Microsoft has been sunsetting Teredo for a while now, and to be honest I'm surprised it still works at all.

The answer to this (as I found last week) is that Microsoft has discontinued their own (default) Teredo servers and you have to configure Teredo to use a 3rd party server instead. I used teredo.trex.fi, but there may well be others.

My own prediction is that the need for Teredo might actually get greater in the next few years rather than reduce. The logic is as follows:

  1. Until now, almost all IPv6 internet connected systems have also had IPv4 addresses. But as of December 2019 these are officially exhausted (though there may still be some ISPs who have addresses they have been allocated still available to give to users). We are therefore going to see a massive growth in IPv6-only systems.

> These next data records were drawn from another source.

Relaxed surfaces of ZnS2AlAs3Ga2Mg (R3m)

Miller indices refer to the conventional cell with roughly a = 4.0 Å, c = 48.6 Å. A slab's termination, or an adsorbate's site, needn't be the most stable one. Unless it was free, the lattice is the bulk crystal's, which may come from another functional.

A (11-20) slab (6 Al, 18 As, 12 Ga, 6 Mg, 12 S and 6 Zn atoms), relaxed in r2SCAN:
60
Lattice="6.8812 0 0 2.2937 16.2683 0 0 0 24.2522" pbc="T T F"
As 2.226 3.832 6.88
As 6.821 7.082 6.867
As 2.176 13.797 6.878
S 4.597 10.769 7.055
S 4.644 0.827 7.287
Mg 6.684 9.569 7.476
Ga 2.032 6.183 7.577
Ga 4.279 12.936 7.591
Al 4.317 3.003 7.668
Zn 8.97 16.028 7.739
Al 1.266 3.156 9.028
Ga 5.864 6.475 9.039
Mg 3.461 9.852 9.027
Ga 8.105 13.078 9.017
As 3.543 7.266 9.117
S 8.053 10.725 9.14
Zn 3.485 0.046 9.175
S 1.224 0.84 9.244
As 5.858 3.984 9.195
As 5.804 13.895 9.175
As 2.382 3.951 11.07
Ga 2.386 6.452 11.15
As 6.96 7.274 11.1
S 4.616 10.733 11.075
As 2.316 13.863 11.085
Zn 0.054 0.028 11.195
S 4.66 0.845 11.157
Al 4.686 3.168 11.188
Mg 6.931 9.865 11.175
Ga 4.624 13.079 11.165
Zn 3.495 0.028 13.057
S 1.22 0.845 13.095
Al 1.246 3.168 13.064
Ga 5.827 6.452 13.102
Mg 3.49 9.865 13.078
Ga 8.064 13.079 13.087
As 5.823 3.951 13.182
As 3.519 7.274 13.152
S 8.056 10.733 13.177
As 5.756 13.863 13.167
S 4.665 0.84 15.008
Zn 0.045 0.046 15.077
As 2.418 3.984 15.057
As 6.983 7.266 15.135
S 4.613 10.725 15.112
As 2.363 13.895 15.077
Al 4.706 3.156 15.224
Ga 2.424 6.475 15.213
Mg 6.902 9.852 15.225
Ga 4.665 13.078 15.235
Zn 5.53 16.028 16.514
Al 0.877 3.003 16.584
Ga 5.472 6.183 16.676
Ga 7.72 12.936 16.662
Mg 3.244 9.569 16.777
S 1.203 0.827 16.965
S 8.037 10.769 17.197
As 5.667 3.832 17.372
As 3.38 7.082 17.385
As 5.617 13.797 17.374

A (0 1 -1 20) slab (6 Al, 18 As, 12 Ga, 6 Mg, 12 S and 6 Zn atoms), relaxed in r2SCAN with the first 20 atoms held:
60
Lattice="3.9729 0 0 0 28.1208 0 0 0 24.5196" pbc="T T F"
As 0 15.462 11.141
Al 1.986 14.071 11.162
Ga 1.986 19.71 11.183
As 0 21.124 11.195
Ga 1.986 2.927 11.309
As 0 4.324 11.297
Zn 1.986 8.533 11.284
S 0 9.924 11.263
Mg 1.986 25.428 11.316
S 0 26.885 11.388
As 1.986 12.655 13.131
Al 0 11.264 13.153
Ga 0 16.903 13.174
As 1.986 18.318 13.186
Ga 0 0.12 13.3
As 1.986 1.518 13.288
Zn 0 5.726 13.274
S 1.986 7.117 13.253
Mg 0 22.622 13.306
S 1.986 24.079 13.379
As 0 21.301 6.906
As 0 10.121 7.019
As 0 26.922 6.98
S 0 4.497 7.306
S 0 15.409 7.316
Al 1.986 20.14 7.564
Ga 1.986 8.956 7.698
Ga 1.986 25.753 7.66
Mg 1.986 3.287 7.762
Zn 1.986 14.391 7.865
Al 0 16.871 9.124
As 1.986 18.261 9.106
Ga 0 22.49 9.1
Mg 0 0.042 9.239
Zn 0 11.223 9.181
As 1.986 23.917 9.228
Ga 0 5.746 9.273
As 1.986 7.142 9.301
S 1.986 12.63 9.344
S 1.986 1.549 9.412
As 0 9.8 15.12
S 0 4.314 15.202
Al 1.986 8.391 15.214
Ga 1.986 14.079 15.2
As 0 15.478 15.184
Zn 1.986 2.887 15.29
Ga 1.986 25.438 15.349
As 0 26.854 15.313
Mg 1.986 19.728 15.417
S 0 21.24 15.36
Al 0 6.002 16.668
Ga 0 11.646 16.72
Zn 0 0.647 16.794
Ga 0 22.983 16.813
Mg 0 17.282 17.023
S 1.986 1.739 17.284
As 1.986 7.143 17.342
As 1.986 12.814 17.371
S 1.986 18.487 17.47
As 1.986 24.145 17.477

A (11-23) slab (6 Al, 18 As, 12 Ga, 6 Mg, 12 S and 6 Zn atoms), relaxed in r2SCAN with the first 24 atoms held:
60
Lattice="6.8812 0 0 -1.1469 16.3891 0 0 0 25.8486" pbc="T T F"
Al 4.587 2.119 10.706
As 2.294 2.9 10.801
Ga 2.294 5.374 11.104
As 0 6.196 11.204
Mg 0 8.765 11.518
S 4.587 9.661 11.627
Ga 4.587 11.987 11.911
As 2.294 12.779 12.008
Zn 2.294 15.185 12.302
S 0 15.967 12.397
Al 1.147 1.878 12.678
As 5.734 2.659 12.773
Ga 5.734 5.133 13.075
As 3.441 5.955 13.176
Mg 3.441 8.524 13.489
S 1.147 9.42 13.599
Ga 1.147 11.746 13.883
As 5.734 12.539 13.98
Zn 5.734 14.945 14.273
S 3.441 15.726 14.369
Al 4.587 1.637 14.65
As 2.294 2.419 14.745
Ga 2.294 4.893 15.047
As 0 5.715 15.147
As -0.198 6.509 6.945
S 4.49 10.148 7.591
Ga 1.891 6.374 7.808
As 2.119 13.18 7.774
Mg -0.322 8.957 7.882
Ga 4.232 12.278 8.36
S -0.016 16.361 8.535
As 5.539 2.985 8.574
Zn 2.037 15.304 8.876
Ga 5.913 5.35 9.097
Al 0.765 2.068 9.165
As 3.64 6.465 9.308
Mg 3.44 9.089 9.534
S 1.121 9.862 9.613
Ga 1.213 12.248 9.861
As 5.771 13.009 10.03
Zn 5.733 15.406 10.378
S 3.46 16.197 10.492
Mg -0.01 8.289 15.539
S 4.592 9.193 15.551
As 2.326 12.327 15.929
Ga 4.64 11.527 15.958
S 0.02 15.553 16.201
Zn 2.249 14.731 16.274
Ga 5.296 4.558 16.579
Al 1.265 1.469 16.838
As 5.745 2.174 16.75
Mg 3.211 7.893 17.08
As 3.202 5.352 17.298
Ga 0.787 11.18 17.367
S 1.098 8.959 17.61
Zn 5.523 14.321 17.613
Al 4.072 1.029 18.146
As 5.585 11.977 18.164
S 3.477 15.227 18.174
As 2.077 1.763 19.009

A (11-26) slab (6 Al, 18 As, 12 Ga, 6 Mg, 12 S and 6 Zn atoms), relaxed in r2SCAN with the first 22 atoms held:
60
Lattice="6.8812 0 0 2.2937 16.7464 0 0 0 25.7089" pbc="T T F"
Ga 4.587 9.846 10.83
As 2.294 10.622 11.019
Ga 5.734 2.903 11.179
As 3.441 3.708 11.376
Zn 2.294 12.976 11.594
S 6.881 13.741 11.781
Mg 3.441 6.222 11.99
S 1.147 7.098 12.204
Al 6.881 15.992 12.331
As 2.294 0.011 12.518
Ga 8.028 9.375 12.76
As 5.734 10.15 12.949
Ga 2.294 2.432 13.109
As 6.881 3.236 13.305
Zn 5.734 12.505 13.524
S 3.441 13.27 13.711
Mg 6.881 5.751 13.919
S 4.587 6.627 14.134
Al 3.441 15.521 14.261
As 8.028 16.286 14.448
Ga 4.587 8.904 14.689
As 2.294 9.679 14.879
As 3.328 4.457 7.161
As 3.354 11.335 7.377
S 7.07 14.43 8.037
Ga 5.39 4.249 8.062
S 1.124 8 8.164
As 2.253 0.777 8.322
Mg 3.179 6.797 8.337
Zn 2.271 13.336 8.274
Ga 1.563 10.196 8.709
Al 6.642 16.47 8.832
As 5.484 11.042 8.886
Ga 2.525 3.083 9.16
As 7.143 4.212 9.556
Zn 5.752 13.287 9.704
Mg 6.926 6.861 10.016
S 3.551 14.235 10.02
S 4.567 7.514 10.221
Al 3.551 16.508 10.321
As 5.809 0.504 10.559
Ga 5.786 1.92 15.117
As 3.471 2.773 15.242
Zn 2.293 12.046 15.46
S 6.917 12.879 15.511
Mg 3.356 5.26 15.891
S 1.072 6.13 16.086
Al 6.99 15.106 16.399
As 4.588 15.837 16.416
Ga 1.873 1.503 16.539
Ga 1.347 8.39 16.732
Zn 5.497 11.637 16.827
As 5.796 9.235 16.923
As 6.656 2.153 17.406
Mg 6.471 4.712 17.409
S 3.441 12.334 17.474
Ga 3.781 7.999 17.735
Al 2.92 14.539 17.661
S 4.373 5.806 18.034
As 7.781 15.075 18.608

  2. The vast majority of systems (esp. end user systems) are still IPv4 only, with both ISPs only supporting IPv4 and their home routers etc. being IPv4 only, and although more and more ISPs will start to provide IPv6 services I still expect there to be large number of IPv4-only systems for at least another decade.

  3. There will therefore be a big need for gateway technologies to allow IPv4-only systems to connect-to and communicate-with IPv6-only systems. These can either be provided by the ISPs or if not individual users will need to implement them e.g. using Teredo.

I suspect, therefore, that reports of the death of Teredo have been exaggerated.